WHAT YOU WILL DO →
- A) Using the value categories discussion, answer these short questions.
(i) Which page's current wording is T. Canens "not really a big fan of"?
(ii) Which section number of the standard is given for "Conditional operator"?
(iii) What are a->b and a->*b said to be automatically converted to?
- B) Does the value categories discussion agree with each statement below? Reply yes or no to each and quote the words that decide it.
(i) T. Canens followed [expr.cond] only loosely in the rewrite.
(ii) Maggyero will leave the order unchanged for now.
(iii) Cubbi thinks the page should have more text than it has today.
- C) List every signature in the value categories discussion that carries a date, giving the name, time and date for each.

SUPPLIED PASSAGE below:

And I even cheated a little above by not describing what "Y cannot be converted to match X" actually means. I think you can see why I went with the vague version instead.

While we are here, I'm not really a big fan of the current wording at cpp/language/operator_other#Conditional_operator. The previous version was inaccurate in a number of ways, so I rewrote it by tracking [expr.cond] pretty much exactly, and the new version is probably correct, but it's also pretty dense and hard to understand. If anyone knows a way to simplify it without sacrificing correctness, I'm all ears. T. Canens (talk) 00:55, 20 September 2015 (PDT)

1. Since the standard states, § 5.16. "Conditional operator", alinea 4, 5:
"If the second and third operands are glvalues of the same value category and have the same type, the result is of that type and value category and it is a bit-field if the second or the third operand is a bit-field, or if both are bit-fields. Otherwise, the result is a prvalue."
I thought it was a sum up for all cases (especially for the void cases listed in alineas 2 and 3), but apparently not (so I find the standard a little messy about the value categories here). So OK Cubbi an T. Canens, no problem for keeping the vague "some ternary conditional operator expressions".
2. OK Cubbi, if it does not really belong to "real" prvalues I will remove the special kind of prvalue I introduced.
3. OK Cubbi, for the moment I will keep the order as it was because it makes the edit very hard to read for everyone with the comparison tool, and we will come back to it later.
4. Not OK Cubbi about the "changes to member access removed content". I have only replaced the "every member access operators except" by "member access operators where" like it is in all the other items (consistency), but if you check with care I have not forgotten any case.
Maggyero (talk) 03:33, 20 September 2015 (PDT).
You lost the value categories of a->b and a->*b by writing "using operator ." and "using operator .*" in the wrong place. Also, you added text where this page really needs a lot less text than what it has today: it is not a page about member access or about ?:, it shouldn't duplicate technical details covered on the pages it links to. --Cubbi (talk) 06:13, 20 September 2015 (PDT)
You say that I lost the value categories of a->b and a->*b by writing "using operator ." and "using operator .*" in the wrong place, that is to say the value categories of the first operand, but a->b and a->*b are automatically converted to (*a).b and (*a).*b and in the Member access operators page the value categories are always given for E1.E2 and E1.*E2, that is for the first operand E1 = (*a) and not for E1 = a, so that we don't care about the value category of E1 = a and therefore about the operators a->b and a->*b. For this reason we have to write "using operator ." and "using operator .*" everywhere the first operand is mentioned. With the old wording of the page Value categories, there was no need to precise "using operator ." and "using operator .*" for listing the lvalue cases because they were listed negatively ("everything except…") and these exceptions do not depend on the first operand. But when listed positively (nothing except…) some lvalue cases depend on the first operand so it has to be explicitly said that this first operand is the one of the operators . and .* (after possible conversion from -> and ->*) and not of the operators -> and ->*. And by the way, the old wording (the current one actually, since you undid me) did have an error:
"a built-in pointer-to-member access operator expression where the first operand is an lvalue and the second operand is a data member;"

End of SUPPLIED PASSAGE.
THE DATA below:

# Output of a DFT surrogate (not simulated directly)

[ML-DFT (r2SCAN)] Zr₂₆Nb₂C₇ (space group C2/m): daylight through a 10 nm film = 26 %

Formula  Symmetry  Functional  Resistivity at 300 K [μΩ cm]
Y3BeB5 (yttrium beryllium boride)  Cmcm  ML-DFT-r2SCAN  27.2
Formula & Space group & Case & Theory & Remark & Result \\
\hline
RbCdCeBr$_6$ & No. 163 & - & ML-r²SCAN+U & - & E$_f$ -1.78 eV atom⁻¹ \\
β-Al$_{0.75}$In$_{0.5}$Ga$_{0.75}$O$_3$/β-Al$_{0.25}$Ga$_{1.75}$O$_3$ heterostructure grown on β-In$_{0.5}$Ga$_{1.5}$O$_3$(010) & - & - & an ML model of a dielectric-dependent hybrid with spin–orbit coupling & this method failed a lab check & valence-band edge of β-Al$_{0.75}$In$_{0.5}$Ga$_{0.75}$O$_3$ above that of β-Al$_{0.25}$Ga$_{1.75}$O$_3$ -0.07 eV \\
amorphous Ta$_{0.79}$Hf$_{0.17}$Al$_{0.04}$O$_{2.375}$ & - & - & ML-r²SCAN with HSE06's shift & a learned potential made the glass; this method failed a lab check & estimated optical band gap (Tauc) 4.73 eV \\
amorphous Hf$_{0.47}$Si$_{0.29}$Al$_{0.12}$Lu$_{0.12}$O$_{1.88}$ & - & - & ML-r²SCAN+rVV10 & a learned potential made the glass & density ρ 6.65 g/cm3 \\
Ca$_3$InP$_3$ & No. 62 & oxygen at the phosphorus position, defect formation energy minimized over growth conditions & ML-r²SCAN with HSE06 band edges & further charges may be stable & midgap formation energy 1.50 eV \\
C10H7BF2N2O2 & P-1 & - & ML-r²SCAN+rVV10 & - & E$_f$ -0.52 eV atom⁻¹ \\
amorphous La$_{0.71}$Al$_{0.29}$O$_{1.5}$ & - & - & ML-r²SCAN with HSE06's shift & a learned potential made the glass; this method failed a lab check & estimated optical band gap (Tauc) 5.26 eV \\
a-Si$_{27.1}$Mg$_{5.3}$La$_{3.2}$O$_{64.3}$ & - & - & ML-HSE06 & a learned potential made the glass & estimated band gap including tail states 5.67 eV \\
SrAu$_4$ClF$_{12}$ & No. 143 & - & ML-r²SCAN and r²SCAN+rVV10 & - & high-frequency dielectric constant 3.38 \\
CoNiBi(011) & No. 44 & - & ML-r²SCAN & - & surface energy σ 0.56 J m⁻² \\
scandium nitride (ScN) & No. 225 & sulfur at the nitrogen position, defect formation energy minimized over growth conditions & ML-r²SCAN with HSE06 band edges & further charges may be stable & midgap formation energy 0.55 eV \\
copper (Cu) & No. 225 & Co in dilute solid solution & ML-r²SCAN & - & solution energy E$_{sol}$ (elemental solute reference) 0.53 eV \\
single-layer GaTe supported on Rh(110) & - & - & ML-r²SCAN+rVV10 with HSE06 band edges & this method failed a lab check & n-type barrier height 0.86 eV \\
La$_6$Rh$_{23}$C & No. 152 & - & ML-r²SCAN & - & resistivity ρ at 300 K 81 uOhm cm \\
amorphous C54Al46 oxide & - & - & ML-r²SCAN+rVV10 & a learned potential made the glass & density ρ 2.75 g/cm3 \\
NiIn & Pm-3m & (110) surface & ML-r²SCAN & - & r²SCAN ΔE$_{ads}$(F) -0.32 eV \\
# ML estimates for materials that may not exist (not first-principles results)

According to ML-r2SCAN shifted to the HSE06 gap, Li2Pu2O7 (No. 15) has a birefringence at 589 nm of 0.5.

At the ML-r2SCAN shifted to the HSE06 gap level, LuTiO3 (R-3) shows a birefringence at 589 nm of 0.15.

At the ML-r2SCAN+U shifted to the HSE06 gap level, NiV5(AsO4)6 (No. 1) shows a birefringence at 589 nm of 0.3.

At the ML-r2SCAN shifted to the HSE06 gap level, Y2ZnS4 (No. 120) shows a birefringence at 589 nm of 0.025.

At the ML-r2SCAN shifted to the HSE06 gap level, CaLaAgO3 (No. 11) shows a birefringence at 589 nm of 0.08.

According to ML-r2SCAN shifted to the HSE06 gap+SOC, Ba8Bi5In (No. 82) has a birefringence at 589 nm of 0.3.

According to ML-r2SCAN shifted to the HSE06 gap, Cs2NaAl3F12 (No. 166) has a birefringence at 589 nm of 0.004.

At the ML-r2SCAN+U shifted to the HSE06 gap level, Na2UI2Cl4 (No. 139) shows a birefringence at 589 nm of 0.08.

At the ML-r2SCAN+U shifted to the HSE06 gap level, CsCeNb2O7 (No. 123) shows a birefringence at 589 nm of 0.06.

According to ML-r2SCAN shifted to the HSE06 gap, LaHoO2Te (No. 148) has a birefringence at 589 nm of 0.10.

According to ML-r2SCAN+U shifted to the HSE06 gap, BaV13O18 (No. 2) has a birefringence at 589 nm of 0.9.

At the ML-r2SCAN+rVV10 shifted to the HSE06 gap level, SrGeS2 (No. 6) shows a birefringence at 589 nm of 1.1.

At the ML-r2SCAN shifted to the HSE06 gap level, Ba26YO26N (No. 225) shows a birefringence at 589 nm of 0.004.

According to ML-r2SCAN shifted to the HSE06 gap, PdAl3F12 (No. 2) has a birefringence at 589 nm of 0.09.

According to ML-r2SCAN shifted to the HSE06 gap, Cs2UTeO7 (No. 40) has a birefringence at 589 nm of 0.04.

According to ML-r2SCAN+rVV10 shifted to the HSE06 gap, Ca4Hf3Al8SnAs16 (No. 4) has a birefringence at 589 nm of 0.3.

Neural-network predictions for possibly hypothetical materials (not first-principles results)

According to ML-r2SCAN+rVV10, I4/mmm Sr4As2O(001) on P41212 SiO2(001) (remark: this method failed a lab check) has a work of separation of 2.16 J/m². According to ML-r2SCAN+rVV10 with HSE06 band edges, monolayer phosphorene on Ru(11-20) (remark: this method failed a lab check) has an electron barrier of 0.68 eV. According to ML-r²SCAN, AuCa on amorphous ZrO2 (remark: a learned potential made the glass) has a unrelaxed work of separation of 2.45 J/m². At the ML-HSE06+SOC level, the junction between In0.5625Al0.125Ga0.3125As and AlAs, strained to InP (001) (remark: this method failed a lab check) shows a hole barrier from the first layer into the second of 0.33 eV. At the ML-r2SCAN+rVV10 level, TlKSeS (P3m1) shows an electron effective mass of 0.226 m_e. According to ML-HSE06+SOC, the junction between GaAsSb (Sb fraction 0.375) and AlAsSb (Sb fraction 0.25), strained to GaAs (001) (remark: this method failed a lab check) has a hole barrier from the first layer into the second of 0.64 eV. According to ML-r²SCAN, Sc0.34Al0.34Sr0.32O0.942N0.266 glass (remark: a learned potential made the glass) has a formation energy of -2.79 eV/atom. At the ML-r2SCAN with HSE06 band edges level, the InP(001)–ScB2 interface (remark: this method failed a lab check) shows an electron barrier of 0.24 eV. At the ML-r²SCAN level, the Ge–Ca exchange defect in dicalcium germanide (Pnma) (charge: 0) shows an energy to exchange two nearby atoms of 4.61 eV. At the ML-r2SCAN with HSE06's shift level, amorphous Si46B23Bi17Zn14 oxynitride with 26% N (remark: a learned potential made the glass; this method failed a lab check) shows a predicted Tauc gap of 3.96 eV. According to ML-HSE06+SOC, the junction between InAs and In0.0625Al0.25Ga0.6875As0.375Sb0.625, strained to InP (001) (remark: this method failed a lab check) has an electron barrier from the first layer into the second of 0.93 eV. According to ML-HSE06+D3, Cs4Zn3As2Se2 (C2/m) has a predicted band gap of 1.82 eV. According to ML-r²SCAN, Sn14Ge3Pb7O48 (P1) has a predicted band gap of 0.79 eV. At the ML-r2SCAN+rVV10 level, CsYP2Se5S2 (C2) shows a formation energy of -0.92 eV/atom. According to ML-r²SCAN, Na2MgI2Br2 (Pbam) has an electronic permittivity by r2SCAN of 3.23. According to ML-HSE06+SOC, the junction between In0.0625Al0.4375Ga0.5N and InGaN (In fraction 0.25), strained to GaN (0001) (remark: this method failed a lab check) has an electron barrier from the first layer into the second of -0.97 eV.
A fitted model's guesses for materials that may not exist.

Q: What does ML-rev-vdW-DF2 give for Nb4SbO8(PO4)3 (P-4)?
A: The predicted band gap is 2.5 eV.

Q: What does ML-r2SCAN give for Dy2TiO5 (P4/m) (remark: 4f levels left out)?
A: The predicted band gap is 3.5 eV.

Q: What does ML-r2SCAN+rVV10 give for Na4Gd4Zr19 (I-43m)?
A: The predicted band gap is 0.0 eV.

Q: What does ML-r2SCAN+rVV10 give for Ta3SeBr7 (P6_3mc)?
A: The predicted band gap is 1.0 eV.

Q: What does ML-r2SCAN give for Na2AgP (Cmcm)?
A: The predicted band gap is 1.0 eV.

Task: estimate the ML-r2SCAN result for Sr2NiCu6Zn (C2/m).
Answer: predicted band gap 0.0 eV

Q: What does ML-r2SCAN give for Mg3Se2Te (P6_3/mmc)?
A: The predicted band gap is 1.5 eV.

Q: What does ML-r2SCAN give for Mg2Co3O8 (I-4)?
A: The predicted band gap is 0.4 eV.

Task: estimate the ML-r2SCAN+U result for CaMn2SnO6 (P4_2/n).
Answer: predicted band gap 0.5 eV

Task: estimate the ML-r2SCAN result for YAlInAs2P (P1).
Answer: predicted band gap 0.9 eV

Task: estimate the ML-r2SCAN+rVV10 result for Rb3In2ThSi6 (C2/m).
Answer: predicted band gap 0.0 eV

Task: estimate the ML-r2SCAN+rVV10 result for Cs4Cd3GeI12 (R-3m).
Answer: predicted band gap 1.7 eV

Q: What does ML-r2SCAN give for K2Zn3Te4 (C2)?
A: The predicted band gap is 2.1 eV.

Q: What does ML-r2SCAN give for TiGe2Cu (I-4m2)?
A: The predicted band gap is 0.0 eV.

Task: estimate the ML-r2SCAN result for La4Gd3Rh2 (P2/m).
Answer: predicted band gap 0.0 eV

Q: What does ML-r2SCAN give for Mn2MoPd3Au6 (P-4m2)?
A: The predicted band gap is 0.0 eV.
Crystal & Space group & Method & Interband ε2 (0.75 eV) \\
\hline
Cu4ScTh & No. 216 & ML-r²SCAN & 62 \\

End of THE DATA.

RESPONSES BY TASK →
- A)
(i) cpp/language/operator_other#Conditional_operator
(ii) § 5.16
(iii) (*a).b and (*a).*b

- B)
(i) No: "I rewrote it by tracking [expr.cond] pretty much exactly"
(ii) Yes: "for the moment I will keep the order as it was"
(iii) No: "this page really needs a lot less text than what it has today"

- C)
- T. Canens, 00:55, 20 September 2015 (PDT)
- Maggyero, 03:33, 20 September 2015 (PDT)
- Cubbi, 06:13, 20 September 2015 (PDT)